- _Activity_:
According to the newsgroup post about a truncated message, what relation between the amount of data sent and the receive buffer makes the error happen?

- _Page text_:
■ ■ ■ ■ ■ ■ ■

Newsgroups: comp.parallel.mpi
From: lederman@hume.super.org (Steve Huss-Lederman)
Subject: Re: Truncated message...
Organization: Supercomputing Research Center, Bowie MD, USA
Date: Thu, 17 Aug 1995 18:29:52 GMT
Message-ID: <LEDERMAN.95Aug17142952@hume.super.org>

My guess is that this message came from MPICH.  I to have had this
happen.  It happens when the amount of data sent is greater than the
size of the recieve buffer posted.  It can happen for many reasons.
Common ones are you receive an unexpected message (sent to wrong
process), you use wildcards and as you do different size problems the
order gets reversed, ...  When converting from NX it can easilty
happen if you forget to scale your message size by the size of the
datatype.  This happens because NX sent bytes but MPI sents #
elements.

This type of error message has been discussed in the MPI Forum.  The
problem is that the error occurs inside MPI during a non-blocking
operation.  What should the MPI implementation do?  The user is likely
to be off doing other things.  Should you delay the error until the
Wait or Test occurs?  This can fail because the user never has to do
these operations if they know it finishes for other reasons.  Also, to
let the program continue after such an error may be dangerous.  It is
unfortunate that it is very hard to know what message is associated
with the error message.  Suggests to fix this would be nice.

Steve

■ ■ ■ ■ ■ ■ ■

- _Dataset extract_:
In7Sn6S87 glass | ML-r2SCAN+rVV10 (remark: a learned potential made the glass) | ρ 2.71 g/cm3
amorphous Lu60La21Hf19 oxide | ML-r2SCAN+rVV10 (remark: a learned potential made the glass) | ρ 8.60 g/cm3
35.1Nb2O5–64.9ZrO2 glass (mol%) | ML-r2SCAN+rVV10 (remark: a learned potential made the glass) | ρ 4.96 g/cm3
Sb19Se41S37Te3 glass | ML-r2SCAN+rVV10 (remark: a learned potential made the glass) | ρ 4.06 g/cm3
ML-DFT-r2SCAN gives Ba8PdPtAg2 (P2/m) a compression modulus of 15.1 GPa.
ML-DFT-r2SCAN predicts that AgWSbO6 (P-31c) has a compression modulus of 78 GPa.
ML-DFT (LDA) gives Ta4Ga2C (P-3m1) a compression modulus of 209 GPa.
ML-r2SCAN+rVV10 gives BeGaCsSe4 (I-4) a compression modulus of 24.0 GPa.
ML-DFT-r2SCAN gives K4GdNb2ClO12 (P-3m1) a compression modulus of 86 GPa.
ML-r2SCAN+rVV10 predicts that La4Bi3Cl (I4/mmm) has a compression modulus of 55 GPa.
ML-DFT-r2SCAN predicts that YNiZnGa2 (I-4m2) has a compression modulus of 102 GPa.
ML-DFT-r2SCAN predicts that NaHfCu5Te4Se2 (I-42m) has a compression modulus of 43.6 GPa.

Values estimated by a neural network for known or invented materials

When the β-AlxIn1−xGaO3 (x = 0.5)–β-(AlxGa1−x)2O3 (x = 0.375) heterointerface, pseudomorphic on β-Al0.75Ga1.25O3(001) is calculated with an ML model of a dielectric-dependent hybrid with spin–orbit coupling (remark: this method failed a lab check), the ΔE_v (β-Al0.5In0.5GaO3 relative to β-Al0.75Ga1.25O3) is 0.37 eV. When a GaGeTe(0001) [R-3m]/LaCuO2(01-12) [R-3m] stack is calculated with ML-r²SCAN+rVV10 (remark: this method failed a lab check), the interface separation energy is 0.36 J m-2.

# Neural-network predictions for real and hypothetical materials (not first-principles results)

With ML-HSE06+D3, we obtain for Bi₄Te₃Se₃ (#160) a predicted E_g^dir of 0.61 eV. Calculations on Sn₂O(SeO₄) (#12) with ML-r²SCAN+U yield a predicted E_g^dir of 2.63 eV. With ML-r2SCAN meta-GGA, we obtain for Na₂Ca₄HfSi₂O₇F₈ (#2) a predicted E_g^dir of 5.78 eV. Calculations on Zn2MnPbO6 (Pc) with ML-r²SCAN+U+rVV10 yield a predicted E_g^dir of 1.28 eV. Calculations on Ba₂Sr₄Br₃O₃F₃ (#67) with ML-r²SCAN+rVV10 yield a predicted E_g^dir of 3.90 eV. Calculations on ScIn3Se6 (P21/m) with ML-HSE06 hybrid DFT yield a predicted E_g^dir of 1.16 eV. With ML-HSE06 hybrid DFT, we obtain for AgCaBeGaS₄ (#7) a predicted E_g^dir of 3.64 eV. Calculations on CF3NF3InGe2Cl6 (P1) with ML-HSE06 hybrid DFT yield a predicted E_g^dir of 4.76 eV. Calculations on Tl2EuH2Cl2 (P222) with ML-r²SCAN+rVV10 yield a predicted E_g^dir of 0.47 eV. Calculations on ErFe₃H₄I₆Cl₂ (#7) with ML-r²SCAN+rVV10 (remark: 4f levels left out) yield a predicted E_g^dir of 0.84 eV. With ML-r²SCAN+rVV10, we obtain for C₁₁H₁₁N₃S₂ (#2) a predicted E_g^dir of 2.53 eV. With ML-HSE06 hybrid DFT, we obtain for C12H11Br2CuN3 (P21212) a predicted E_g^dir of 3.12 eV. With ML-HSE06 hybrid DFT, we obtain for Li₇O₈ (#225) a predicted E_g^dir of 2.62 eV. Calculations on Au2ZrS3 (R3) with ML-r²SCAN+rVV10 yield a predicted E_g^dir of 1.36 eV. Calculations on GaSiO₂(AsO₄) (#5) with ML-HSE06 hybrid DFT yield a predicted E_g^dir of 5.90 eV. Calculations on Mg₃V₂O₈ (#146) with ML-GW (G₀W₀@r²SCAN) yield a predicted E_g^dir of 5.91 eV. With ML-r²SCAN+U, we obtain for Cs₂LaScO₄ (#10) a predicted E_g^dir of 2.93 eV. Calculations on NaAu₃₁S₁₆ (#166) with ML-r2SCAN meta-GGA yield a predicted E_g^dir of 1.96 eV. With ML-HSE06 hybrid DFT, we obtain for Ge₃H₇N₄Br (#15) a predicted E_g^dir of 4.06 eV. With ML-HSE06 hybrid DFT, we obtain for Na₂ZrCl₆ (#136) a predicted E_g^dir of 4.92 eV. Calculations on CdInAlTe4 (I-4) with ML-r²SCAN+rVV10 yield a predicted E_g^dir of 1.68 eV. With ML-HSE06 hybrid DFT, we obtain for Rh₂WO₆ (#162) a predicted E_g^dir of 1.92 eV. With ML-HSE06 hybrid DFT, we obtain for SrNd₂Mo₄O₁₆ (#15) (remark: 4f levels left out) a predicted E_g^dir of 4.90 eV. Calculations on BaZn2Sb2 (Pnma) with ML-HSE06+D3 yield a predicted E_g^dir of 0.32 eV. Calculations on Na₄PoO₄ (#2) with ML-HSE06 hybrid DFT yield a predicted E_g^dir of 3.19 eV. Calculations on Li₃Al₄O₁₂ (#1) with ML-HSE06 hybrid DFT yield a predicted E_g^dir of 3.88 eV. With ML-r2SCAN meta-GGA, we obtain for Y₂ZrO₅ (#2) a predicted E_g^dir of 4.56 eV. With ML-HSEsol, we obtain for Cd₂Zn₅I₁₂ (#11) a predicted E_g^dir of 3.07 eV. Calculations on Li₂Ca₆Ge₄O₁₅ (#36) with ML-r²SCAN0 yield a predicted E_g^dir of 6.38 eV. With ML-HSE06 hybrid DFT, we obtain for C₁₀H₁₂Br₂P₄ (#14) a predicted E_g^dir of 3.92 eV. With ML-r²SCAN+rVV10, we obtain for Fe₂SH₂ (#63) a predicted E_g^dir of 0.64 eV. Calculations on CaHoTl₂Cu₅Se₇ (#8) with ML-HSE06 hybrid DFT (remark: 4f levels left out) yield a predicted E_g^dir of 1.70 eV.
Estimates from a network trained on simulations for materials that may not exist (not first-principles results).

Compound & Space group & System & Method & Remark & Result \\
\hline
LiSrBr$_3$ & C2/c & - & ML-DFT-HSE06 & - & predicted band-gap energy 5.73 eV \\
Cu$_2$CdSnTe$_4$ (101) on top of YScO$_3$ (001) & - & - & ML-r2SCAN+rVV10 & this method failed a lab check & work of interfacial separation 0.80 J/m² \\
W & Im-3m & dilute Ca solute & ML-DFT-r2SCAN & - & dissolution energy from the elemental solute 3.91 eV \\
Y$_4$Sb$_3$O & C2/m & - & ML-DFT-r2SCAN & - & predicted band-gap energy 0.00 eV \\
CrGeSe$_4$(001) slab & C2/m & - & ML-DFT-r2SCAN & - & work function φ 5.95 eV \\
Mg$_3$Mn$_3$(VO$_4$)$_4$ & R32 & - & ML-r2SCAN+U & - & E$_{form}$ -2.52 eV per atom \\
LuSc(BO$_3$)$_2$(11$\bar{2}$0) slab & R$\bar{3}$ & - & ML-DFT-r2SCAN & - & surface energy 1.16 J/m² \\
Zr3Hf on amorphous ZrO2 & - & - & ML-DFT-r2SCAN & a learned potential made the glass; this method failed a lab check & Φ$_m$,eff 3.71 eV \\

■ ■ ■ ■ ■ ■ ■

- _Output of the task_:
The amount of data sent is greater than the size of the receive buffer posted.